ATTACK: "Liberals oppose Citizens United because the campaign money is going to their opponents."
RESPONSE:
- This isn't about party or ideology. It's about too much money spent in political campaigns today, with nobody knowing where it comes from or how it's being spent to throw an election.
- When big corporations raking in billions can spend unlimited amounts of this money getting politicians to work for them, ordinary Americans lose, no matter where they stand on the issues.
- Almost all Americans -- including more than half of Republicans and three-quarters of Independents -- agree it's time to put reasonable limits on campaign contributions and spending.
QUOTES TO REMEMBER
"I have lots of money, and can give it legally now. Just never to Democrats."
--Harold Simmons, Texas billionaire and top donor to the GOP
"Public disclosure of campaign contributions and spending should be expedited so voters can judge for themselves what is appropriate."
--Mitch McConnell, the Senate Republican Leader, in 1997
"When campaigns spend the kind of money they're now spending...I think that's wrong... These kinds of associations between money and politics in my view are wrong. And for that reason I would like have campaign spending limits."
--Mitt Romney, in 1994
WHAT YOU NEED TO KNOW
- Two-thirds of all voters and three-quarters of independents say that big donors and secret money undermine our democracy, and three-fourths want common-sense limits on the money that people can contribute to political campaigns because there is too much money in politics.
- In the 2010 Citizens United case, the Supreme Court decided 5-4 to give corporations the power to spend unlimited money buying our elections -- and loopholes in the current system allow them to do it in secret and without any accountability to the public.
- In the 2010 election cycle, groups that didn't disclose their underlying donors report spending over $130 million -- meaning nearly 50% of the outside spending was unaccountable.
- In this presidential election, Republican candidates, party committees, and outside groups have already spent $270 million on broadcast advertising, compared with about $130 million for the Democratic side.
- All told, Republican super PACs are expected to outspend Democratic-aligned super PACs by a factor of four to five or more -- all to defeat President Obama.

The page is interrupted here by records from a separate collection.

Computed values

According to PET-OMat-S+D3(BJ) (machine-learned potential), Ag2GaAlO4 (space group I-4) has a volume of 13.2 Å3/atom. According to HSE12, Y2CoRh2Ge (space group C2/m) has a volume of 16.8 Å3/atom. As measured, Cr3Pt (Pm-3n) at ambient pressure has a volume of 13.03 Å³/atom (diffraction). At the HSE06 level, A15 Cr3Pt (external pressure of 6 GPa) shows a volume of 12.0 Å3/atom. According to PBEsol, Y2SiSe (space group R-3m) has a volume of 23.7 Å3/atom. According to PBEsol, W3Mo (space group Ama2) has a volume of 15.8 Å3/atom. At the rVV10 level, Ge2S3 (space group R-3) shows a volume of 21.8 Å3/atom. According to HISS, Ge6SiC (space group P3m1) has a volume of 19.3 Å3/atom. According to r²SCAN, BeCdGe2As4 (space group I-4) has a volume of 22.4 Å3/atom. According to r2SCAN+rVV10, AlTe (space group R3m) (external pressure of 8 GPa) has a volume of 26.2 Å3/atom. According to r²SCAN, Sr2IrRhN2 (space group Pmmm) has a volume of 18.5 Å3/atom. According to HSE06, Y3GaO (space group Pm-3m) has a volume of 20.6 Å3/atom. According to PBEsol, ordered AgGaSe0.5S0.5Te (space group C2) (-0.5% isotropic strain within the (001) plane) has a volume of 25.7 Å3/atom. Experiment gives NiSn (P63/mmc) a volume of 18.18 Å³/atom (diffraction). At the PBEsol level, NiSn (space group Cmcm) shows a volume of 15.9 Å3/atom. According to MACE-MPA-0 (machine-learned potential), LaGa4 (space group I4/mmm) has a volume of 20.8 Å3/atom. According to vdW-DF-cx, AuCu4Sn (space group F-43m) has a volume of 14.1 Å3/atom. In the lab, unstrained ZrGeO4 (I41/a) shows a volume of 10.41 Å³/atom (diffraction). According to SG4, ZrGeO4 (space group Cmmm) (+0.75% isotropic strain within the (001) plane) has a volume of 11.2 Å3/atom. According to PBEsol, chalcopyrite ZnSiAs2 (space group I-42d) has a volume of 21.3 Å3/atom. In experiments on Zr2Se (Pnnm), the volume is 19.98 Å³/atom (diffraction). According to LDA, Zr2Se (space group P4/nmm) has a volume of 20.0 Å3/atom. At the r²SCAN level, Ba4PIBr4 (space group Cm) shows a volume of 41.6 Å3/atom. At the PBEsol level, ReFe2Ni (space group P4/mmm) (external pressure of 2.5 GPa) (remark: doubtful: it relaxed to a cell whose proportions differ from the given one's by over 8%) shows a volume of 11.1 Å3/atom. At the HSE12 level, Sc3WRu4 (space group P4/mmm) shows a volume of 15.8 Å3/atom. At the vdW-DF-cx level, Ir2InPb (space group P4/mmm) shows a volume of 18.0 Å3/atom. At the r²SCAN level, In2MnCuF6 (space group Fm-3m) (remark: doubtful) shows a volume of 14.2 Å3/atom. According to HSE06, ordered Sc2Hf0.5Ti0.5In3 (space group I4/mmm) (+2.25% isotropic strain within the (001) plane) (remark: doubtful) has a volume of 22.3 Å3/atom.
{"formula": "Si", "case": "(C(Si)–Pt(Si)) defect complex, charge -1, spin 1/2, about Cs symmetry, nucleus: Si with 4 Si at 2.35 to 2.39 Å, 5.44 Å from the atom with the most spin", "xc": "r2SCAN on HSE06 geometries", "net spin within the atom's Voronoi cell [electrons]": 0.019}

Simulation summary

1. Zn$_2$HgSSe$_2$ (space group Cmc2$_1$): DFT (PBEsol) volume per atom 23.3 A^3/atom
2. Hf$_2$S$_3$ (hafnium sulfide) (space group C2/m): mBEEF volume per atom 19.5 A^3/atom
3. Co$_2$Al$_2$Si (cobalt aluminum silicide) (space group P-3m1): MACE-MPA-0 (machine-learned potential) volume per atom 13.0 A^3/atom
4. BaPbSnBiO$_6$ (space group F-43m): r2SCAN-L volume per atom 15.3 A^3/atom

Computed values

Q: What does r2SCAN+rVV10 give for a Cl atom (bonded to B) of intact adsorbed BCl3 on pristine (0001) facet of α-phase Al2O3 (areal coverage of 0.73 per square nanometer) (remark: at best metastable, as a reacted form is lower; a bond of the surface opens)?
A: The Cl-B bond distance is 1.92 Å and the vertical position with respect to the top non-H surface atom prior to adsorption is 2.4 Å.

Q: What does r2SCAN+rVV10 give for a Cl atom (bonded to B; accepting 2 H bonds from N; one of 3 alike) of intact adsorbed BCl3 on AlN(0001) slab with a mixed top termination of 75% Al–NH2 and 25% Al–NH3 (areal coverage of 1.00 per square nanometer) (remark: the slab has an unscreened polarization field)?
A: The Cl-B bond distance is 1.86 Å, the shortest H···acceptor distance among hydrogen bonds accepted from N is 2.26 Å and the vertical position with respect to the top non-H surface atom prior to adsorption is 2.5 Å.

Q: What does r2SCAN+rVV10 give for a Cl atom (bonded to B; one of 3 alike) of intact adsorbed BCl3 on α-SiO2(0001) (quartz) with 9.7 geminal Si–OH groups per nm² (areal coverage of 0.70 per square nanometer)?
A: The Cl-B bond distance is 1.84 Å and the vertical position with respect to the top non-H surface atom prior to adsorption is 1.8 Å.

Q: What does r2SCAN+rVV10 give for a Cl atom (in BCl2; bonded to B, and to Si of the surface) of reacted BCl3 (split into BCl2 (on Co and Si) and Cl (on Co and Si)) on Si-terminated bare CoSi2(111) surface (outermost trilayer Si-Co-Si) (areal coverage of 0.91 per square nanometer) (remark: other products may be lower)?
A: The Cl-B bond distance is 1.90 Å, the chlorine–silicon bond distance to the surface is 2.43 Å and the vertical position with respect to the top non-H surface atom prior to adsorption is 2.3 Å.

Computed values

- rutile TiO2 [P42/mnm], -0.75% biaxial strain in the (001) plane: DFT (PBEsol) directionally averaged hole effective mass (harmonic mean) 2.310 mₑ, elastic strain energy 1.357 meV/atom, avg. in-plane stress (+ = tension) -2.830 GPa [lab value: unstrained TiO2 (anatase, I41/amd): hole mass 0.8 m_e]
- orthorhombic RbKSe3 [Cmc2_1]: DFT (PBEsol) (remark: without LO-TO splitting) maximum zone-center phonon frequency (no LO-TO splitting) 239 cm-1
- CoPdGeSi [P4mm]: PET-OMat-S (machine-learned potential) lowest optical phonon frequency at Γ (imaginary shown as negative) 130.9 cm-1
- tetragonal NbWVSi6 [I4mm]: DFT (PBEsol) density of states within about 0.2 eV of the Fermi energy 0.289 states/eV per atom
- Li4ClI3 [Cm], at 0.5 GPa: HSE06+D3(BJ) calculated bandgap energy 5.29 eV
- orthorhombic Ag2NiGeO4 [Pmm2], -2% (001) biaxial strain: vdW-DF2 magnetization M 0.12 μB per atom
- Tl2Cu2SnS4 [Ibam]: DFT (PBEsol) calculated bandgap energy 0.00 eV [lab value: band gap 1.4 eV (powder)]
- trigonal ordered Cd0.5Zn0.5Te [P3m1], +1% (0001) biaxial strain: r2SCAN meta-GGA conduction-band effective mass 0.11 mₑ
- orthorhombic FeCoPdNi [Pmmm], under uniaxial strain of +1.5% in the [010] direction: SevenNet-l3i5 (machine-learned potential) elastic strain energy 0.953 meV/atom, uniaxial tensile stress (negative in compression) 1.665 GPa
- cubic LiPd2Sb [Fm-3m]: PET-OMat-S (machine-learned potential) shear modulus (VRH average) 26.61 GPa, isotropic Young's modulus in the Voigt–Reuss–Hill (VRH) scheme 73.36 GPa, elastic stiffness constant C11 113.0 GPa, elastic stiffness constant C12 94.17 GPa, elastic stiffness constant C44 51.55 GPa, Hill-averaged Poisson ratio 0.378
- rhombohedral TaTiCSi [R3m]: PET-OMAD-S (machine-learned potential) bulk modulus K 180 GPa
- hexagonal FeSe (iron selenide) [P6_3/mmc]: rev-vdW-DF2 volume per atom 15.2 A^3/atom [lab value: volume 17.06 Å³/atom (diffraction)]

Simulation summary

According to r2SCAN meta-GGA, PdP2 (C2/c) has an atomic volume of 16.9 Å³/atom. According to r²SCAN + SOC, electrons in Sr2Sb2O2S3 (C2/m) has a Seebeck coefficient at 900 K and a carrier concentration of 1e+18 cm⁻³ of -655 uV/K, a Seebeck coefficient at 900 K and a carrier concentration of 1e+19 cm⁻³ of -459 uV/K, a Seebeck coefficient at 900 K and a carrier concentration of 1e+20 cm⁻³ of -266 uV/K and a Seebeck coefficient at 900 K and a carrier concentration of 1e+21 cm⁻³ of -98 uV/K. According to HSE06 + SOC, Ag₂In₂GeSe₆ (Cc) has an undoped electrical conductivity over relaxation time along the best-conducting direction at 900 K of 0.0018 ×10¹⁸ per Ω m s, an undoped σ/τ along the second-best conducting axis at 900 K of 0.0016 ×10¹⁸ per Ω m s and an undoped conductivity-to-relaxation-time ratio in the third most conductive principal direction at 900 K of 0.0015 ×10¹⁸ per Ω m s. According to r²SCAN + SOC, Cs2Ni3S4 (P63/mmc) (remark: The undoped crystal's own electrons and holes change the coefficient by 10 μV/K or more up to 10¹⁹ per cm³ at 900 K, and the second set's often at heavier doping and lower temperature too. Those values, of which some even have their sign reversed, hang on the gap, and on giving electrons and holes the same relaxation time. r2SCAN usually makes a gap too narrow. HSE06 gives these bands a gap of 2.37 eV) has an undoped electrical conductivity over relaxation time at 600 K of 0.00049 ×10¹⁸ per Ω m s and an undoped electrical conductivity over relaxation time at 900 K of 0.026 ×10¹⁸ per Ω m s. According to HSE06 hybrid DFT, the vanadium 2p3/2 core state in zircon-type YVO₄ has an E_B referred to the valence-band maximum (VBM) of 514.00 eV. According to r2SCAN meta-GGA, Ag2FeGeSe4 (Pmn21) has a formation energy from the elements of -0.27 eV atom⁻¹. As measured, Ag2FeGeSe4 (phase not stated) has a formation enthalpy of -228.7 kJ/mol (298 K, first of two phase regions, EMF of galvanic cells). According to r2SCAN meta-GGA, BiTeO4 (C2) (remark: signs depend on the cell's orientation) has a piezoelectric coefficient e14 of 1.35 C m⁻², a piezoelectric coefficient e16 of -2.97 C m⁻², a piezoelectric coefficient e21 of -0.98 C m⁻², a piezoelectric coefficient e22 of -1.31 C m⁻², a piezoelectric coefficient e23 of -0.87 C m⁻² and a piezoelectric coefficient e25 of -0.25 C m⁻². At the r²SCAN + SOC level, conduction electrons in anhydrite (CaSO₄) shows a (S²σ/τ)_max at T = 300 K of 3.0 ×10¹⁰ W/(m K² s), a (S²σ/τ)_max at T = 600 K of 8.3 ×10¹⁰ W/(m K² s) and a (S²σ/τ)_max at T = 900 K of 15 ×10¹⁰ W/(m K² s).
First-principles data

With DD-RSH-CAM, we obtain for As<sub>In</sub> in InGa<sub>7</sub>As<sub>8</sub> in F-43m, no. 216 (remark: further charges may be stable) a (+/2+) double donor level above the valence band of 0.62 eV and a (+/2+) double donor level below the conduction band of 0.58 eV. With DD-RSH-CAM, we obtain for V<sub>O</sub> in SrGaO(BO<sub>3</sub>) in Pbam, no. 55 (8i Wyckoff site with reduced coordinates (0.01, 0.23, 0.3)) (remark: further charges may be stable; By its imaginary polar vibration the perfect crystal would distort at 0 K, and these numbers are for the undistorted form) a (0/2+) transition level above the valence band of 5.29 eV and a (0/2+) transition level below the conduction band of 2.86 eV. With r²SCAN+rVV10, we obtain for NiGaTe in R-3m a monolayer strain on release from the crystal of -0.6 %, a centre-to-centre layer separation in the crystal of 8.46 angstrom and a shortest interlayer contact of 3.75 angstrom. Calculations on the InTeS (001) surface in P2<sub>1</sub>/c, no. 14 (InTeS-terminated, with InTeS beneath) with r²SCAN+rVV10 yield a directionally averaged tensile surface stress of 0.7 N/m. With DD-RSH-CAM, we obtain for Mo<sub>La</sub> in hexagonal lanthanum(III) oxide a ZPL of the conduction-band-to-defect transition (initial charge state +3) of 3.52 eV, a relaxation energy E<sub>rel</sub> (electron capture, initial charge +3) of 1.28 eV, a mean energy of the phonons coupled to electron capture by a center of charge +3 of 83 meV, a lower bound on the electron–phonon coupling strength (Huang–Rhys S) for electron capture at defect charge +3 of 15.4, a classical barrier height E<sub>b</sub> for radiationless electron capture at defect charge +3 of 0.98 eV and a free-to-bound emission peak (radiative electron capture, initial q = +3) of 2.24 eV. Calculations on neutral V<sub>O</sub> in monoclinic yttrium(III) oxide (Wyckoff 2a, (x, y, z) = (0, 0, 0), O-rich chemical potentials) with r²SCAN yield an unrelaxed E<sub>form</sub> of 6.92 eV and a change in total magnetization of 0.0 μ_B. With r²SCAN+rVV10 with HSE06 band edges, we obtain for Se<sub>Cd</sub> in Cd<sub>3</sub>Te<sub>2</sub>Se in Cc, no. 9 (Wyckoff position 4a at (0.0, 0.24, 0.52), chemical potentials most favourable to the defect) (remark: further charges may be stable) a formation energy (E<sub>F</sub> = E<sub>g</sub>/2) of 1.93 eV. With r²SCAN with HSE06 band edges, we obtain for Ag2GeO3 in P212121 a p-type limit of E<sub>F</sub> − E<sub>V</sub> of -0.41 eV and an n-type doping limit below the CBM of -0.42 eV. Calculations on the (100) surface of BaMgGe in P4/nmm (ending in half a plane of BaMgGe over BaMgGe) with r²SCAN yield a surface formation energy of 0.9 J m⁻². Calculations on an electron trapped by its own lattice distortion in K<sub>2</sub>Ag<sub>4</sub>S<sub>3</sub> in C2/m, no. 12 with r²SCAN (remark: no self-trapped carrier was found) yield a self-trapping energy E<sub>ST</sub> of 0.00 eV. With r²SCAN+rVV10, we obtain for the (101) surface of C6H15NO8 in P21 (ending in H over 2 H (out of C2H3O5), CH, CH (out of CH2), N, H (out of 3 H), HO, H, O, 2 H (out of 3 H), 2 H, H (out of CH2), O, C2HO5 (out of C2H3O5) and C4H2) an occupied surface-state energy referenced to the valence band top of 0.14 eV and a directionally averaged tensile surface stress of 0.0 N/m. Calculations on V<sub>O</sub> in SrY<sub>2</sub>Si<sub>3</sub>O<sub>10</sub> in P-1, no. 2 (2i Wyckoff site with reduced coordinates (0.03, 0.71, 0.04)) with r²SCAN with HSE06 band edges yield a (0/2+) transition level above the valence band of 3.26 eV, a (0/2+) transition level below the conduction band of 3.56 eV, a (-/0) acceptor level above the valence band of 6.49 eV and a (-/0) acceptor level below the conduction band of 0.32 eV.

Simulation summary

* KCuSe [#194], neutral vacant Se site, cell size N_atoms = 24: r²SCAN theoretical max. energy gap near E_F 0.319 eV, theoretical occupied-unoccupied gap 0.319 eV
* Ta4Nb2VC7 [R3m], Si substituting for C (site 6 of 7), 14.3% Si: r²SCAN lattice parameter along the a axis 3.127 Å, c 58.08 Å, avg. dopant–NN distance (6 neighbors) 2.805 Å, ΔV_atom/V_atom 7.819 %
* TiGeTe6 [#12], sheet, 2 layers thick: r2SCAN+D3(BJ) ionization potential 4.89 eV
* Mg3ZnO4 [Imm2], (100) surface, 5.2 Å film: GGA-PBEsol electron affinity χ 2.88 eV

ErPdZn in P-62m; r2SCAN meta-GGA; elastic stiffness C11: 139 GPa; elastic stiffness C12: 81.3 GPa; elastic stiffness C13: 89.4 GPa; elastic stiffness C33: 115 GPa; elastic stiffness C44: 30.1 GPa
Heusler Co₂TiSn; r2SCAN meta-GGA; interband ε2 at 0.5 eV: 8.9; interband ε2 at 0.75 eV: 7.6; interband ε2 at 1 eV: 7.2; interband ε2 at 1.25 eV: 11; interband ε2 at 1.5 eV: 11; interband ε2 at 2 eV: 25
tetragonal K₄PdO₄ in I4/m; r2SCAN meta-GGA; real permittivity ε′ at 633 nm: 5.5; imaginary relative permittivity (2nk) at 633 nm: 4.5
monoclinic Ta₂IrS₆ in C2/m; r2SCAN+rVV10; unscreened Drude plasma frequency ħω_p: 2.29 eV; lowest bare plasma energy over all polarisations: 0.30 eV; ħω of the lowest plasmon: 21.73 eV; interband absorption onset energy: 0.33 eV; absorptance averaged over the solar spectrum in the opaque limit: 67 %; VLT (10 nm film): 55 %
rhombohedral TaV₂Mo₂ in R3̄m; r2SCAN meta-GGA; unscreened Drude plasma frequency ħω_p: 5.16 eV; lowest bare plasma energy over all polarisations: 5.06 eV; ħω of the lowest plasmon: 11.03 eV; negative of the ratio of the real to the imaginary part of the permittivity at 633 nm: 0.07; absorptance averaged over the solar spectrum in the opaque limit: 34 %; VLT (10 nm film): 15 %
monoclinic FrMnHP₃O₁₀ in C2; r2SCAN+U shifted to the HSE06 gap; n(589 nm) nearly ⊥ ab: 1.57; refractive index n along [010] at λ = 589 nm: 1.67; real part of the refractive index at 589 nm with the electric field 6° off the a axis: 1.69
Ba7Pt5 in C2/m; r2SCAN meta-GGA; mean Bader basin volume V_Bader of Ba: 31.0 Å^3; mean Bader basin volume V_Bader of Pt: 41.8 Å^3
rhombohedral Y₂MgCoO₆ in R3̄; r2SCAN+U; energy offset ΔE to the next same-spin valence band: 0.30 eV
K3CeNp3S8 in R-3m; r2SCAN+rVV10; average K Bader charge: 0.82 e; average Ce Bader charge: 1.90 e; average Np Bader charge: 1.93 e; average S Bader charge: -1.27 e
monoclinic Ba₃In₄Ge₂ in C2/m; r2SCAN meta-GGA; number of 4s electrons per germanium atom in filled states: 1.4; occupied Ge 4s band centre relative to EF: -8.44 eV; number of 4p electrons per germanium atom in filled states: 3.3; occupied Ge 4p band centre relative to EF: -2.25 eV
KGaTi2O6 in C2/c; r2SCAN meta-GGA; average K Bader charge: 0.87 e; average Ga Bader charge: 1.97 e; average Ti Bader charge: 2.29 e; average O Bader charge: -1.24 e
tetragonal La₂AgZn₄Ga₃ in P4̄m2; r2SCAN meta-GGA; B0: 80 GPa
{"formula": "ZrHfO4", "sg": "P21/m", "case": "at 6 GPa", "xc": "PBEsol", "calculated Eg^dir [eV]": 4.292}
{"formula": "Pb₂ZrTiO₆", "sg": "#99", "xc": "PBE", "calculated Eg^dir [eV]": 2.912}
{"formula": "ScGaB₂N₄", "sg": "#111", "case": "uniaxial ε_[110] = +1.6%, ε⊥ = 0", "xc": "r²SCANh", "calculated Eg^dir [eV]": 3.719}
{"formula": "MgZnSe₂", "sg": "#115", "xc": "PBEsol", "calculated Eg^dir [eV]": 1.602}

Calculated properties

| Compound | Symmetry | experiment | Method | Lowest direct quasiparticle bandgap at the evGW₀ level [eV] |
|---|---|---|---|---|
| Hf1 Li2 Mg1 O4 | I-4m2 | - | evGW0 from PBE | 6.59 |
| Li4 O12 Pt5 | C2/c | - | evGW0 from r2SCAN | 3.25 |
| tripotassium phosphide | P6_3/mmc | - | evGW0 from r2SCAN | 1.30 |
| beta-NaFeO2-type magnesium silicon nitride | - | MgSiN2 (Pna21): smallest direct gap 6.35 eV (film, optical transmittance) | evGW0 from r2SCAN | 6.94 |
| SiNH | Pca21 | - | evGW0 from PBE | 7.98 |
| Al1 H1 Si1 Sr1 | P3m1 | - | evGW0 from PBE | 1.74 |
| SiO2N | R3 | - | evGW0 from r2SCAN | 10.94 |
| Ag3 Bi2 Na1 O6 | P6_322 | - | evGW0 from r2SCAN | 2.47 |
DFT-LDA run on Ga₂Al₃P₂As₃ [R3m, rhombohedral] finished: electron band mass = 0.12 m₀
DFT (PBE) run on LaLuO₂S [P3m1, trigonal] finished: electron band mass = 0.53 m₀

Calculated properties

Task: estimate the r²SCAN+rVV10 result for InCl3/Mo(110), clean surface (coverage 0.89 per nm², reacted: split into In (on Mo) and 3 × Cl (on Mo), 3 In-Cl bonds opened).
Answer: shortest bond from adsorbate In to surface Mo 2.79 Å and shortest bond from adsorbate Cl to surface Mo 2.50 Å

Calculated properties

When NaSO₂ in #13 is calculated with DFT (PBEsol), the calculated min. direct gap is 2.495 eV.

We ran HSE12 on La₃Rh₂CuIn₃ in #157 and found that its DOS within ~0.4 eV of E_F is 0.487 states/eV per atom.

We ran hybrid DFT (HSE06) on the (101̄1) facet of BaMg₂P₂O₈ in #147 (thickness t = 12.0 Å) and found that its IP is 7.42 eV.

When the (0 1 0) facet of Sc₂InN₃ in #15 (thickness t = 14.4 Å) is calculated with DFT (r2SCAN), the IP is 4.30 eV.

We ran DFT (PBEsol) on Al(Sn) (next to 3 S and 3 Te) in ordered Pb₂SnS₁.₅Te₁.₅ in #156 (1 of 6 replaced) and found that its energy of substitution is -0.04 eV.

When Ta(Ge) in rutile germanium(IV) oxide in #136 (1 of 8 replaced) is calculated with MACE-MPA-0 (machine-learned potential), the energy of substitution is -3.30 eV.

When Ir₆Zn₃Al₂Ga in #65 is calculated with hybrid DFT (HSE06), the DOS within ~0.4 eV of E_F is 0.182 states/eV per atom and the mixing enthalpy with respect to P4/mmm Ir₂ZnAl and P4/mmm Ir₂ZnGa is 0.346 meV/atom.

We ran hybrid DFT (HSE06) on Al(As)⁰ in ordered In₀.₈Al₀.₂P₀.₆As₀.₄ in #44 (supercell size: 30 atoms) and found that its calculated maximum gap around the Fermi energy is 0.381 eV and its calculated HOMO-LUMO gap is 0.000 eV.

When AuBi₂Sb in #166 is calculated with SevenNet-l3i5 (machine-learned potential) (remark: without LO-TO splitting), the top zone-centre optical mode is 90 cm⁻¹.

When ordered YZn₄In₀.₅Ga₀.₅ in #71 is calculated with DFT (PBEsol), the calculated E_g is 0.00 eV.

We ran r2SCAN+rVV10 on Mg2FeGa3 in P63/mmc and found that its DOS within ~0.4 eV of E_F is 0.352 states/eV per atom, its spin polarisation near the Fermi level is -30.75 % and its largest on-site spin moment is 2.247 μB.

We ran HISS+SOC on the (001) surface of VIr2Al8 in Immm (5.5 Å film) (remark: doubtful: it includes the strain energy of another functional's geometry) and found that its surface energy γ is 2.39 J/m^2.

We ran hybrid DFT (HSE06) on V(Cu)⁰ (site 2 of 3) in ZrCu₃ in #12 (Zr-rich limit, 36-atom supercell) (remark: doubtful: it includes the strain energy of another functional's geometry) and found that its formation energy E_f is 0.91 eV.

When Cl(N) in wurtzite indium mononitride in #186 (1 of 18 replaced) is calculated with WC (remark: doubtful: it includes the strain energy of another functional's geometry), the energy of substitution is 0.58 eV.

When Zr(Hf) in Hf₂WCr₃ in #166 (x_Zr = 6.25%) is calculated with DFT (r2SCAN), the unit-cell edge length a is 5.067 Å, the unit-cell parameter c is 12.60 Å, the doped-site bond distance d_avg, averaged over the 16 nearest neighbours is 3.025 Å and the atomic volume change ΔΩ/Ω_0 is 0.122 %.

We ran PBEsol+DMFT on Fe(Nb) (4-fold site) in Nb₃Si₂ in #127 (x_Fe = 8.33%) and found that its largest local d moment surviving at long times in the paramagnet is 1.903 μB and its instantaneous d-shell moment (maximum over sites) is 2.388 μB.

- Over 30 billionaires have already donated tens of millions to Mitt Romney's super PAC, including Big Oil tycoons and hedge fund managers. Casino mogul Sheldon Adelson said he'll spend $100 million to beat President Obama while the anti-Obama Koch brothers have pledged $395 million for the 2012 election cycle.
- In return, these billionaires will get billions back from taxpayers if their Republican candidate wins -- in the form of massive tax breaks and bigger corporate profits at the expense of working families and our clean air and water.
We develop messaging by aggregating, analyzing and distilling polling, tested messaging, and expert recommendations, and monitoring the media to identify what is and isn't working. See here for some of the experts and organizations we draw on.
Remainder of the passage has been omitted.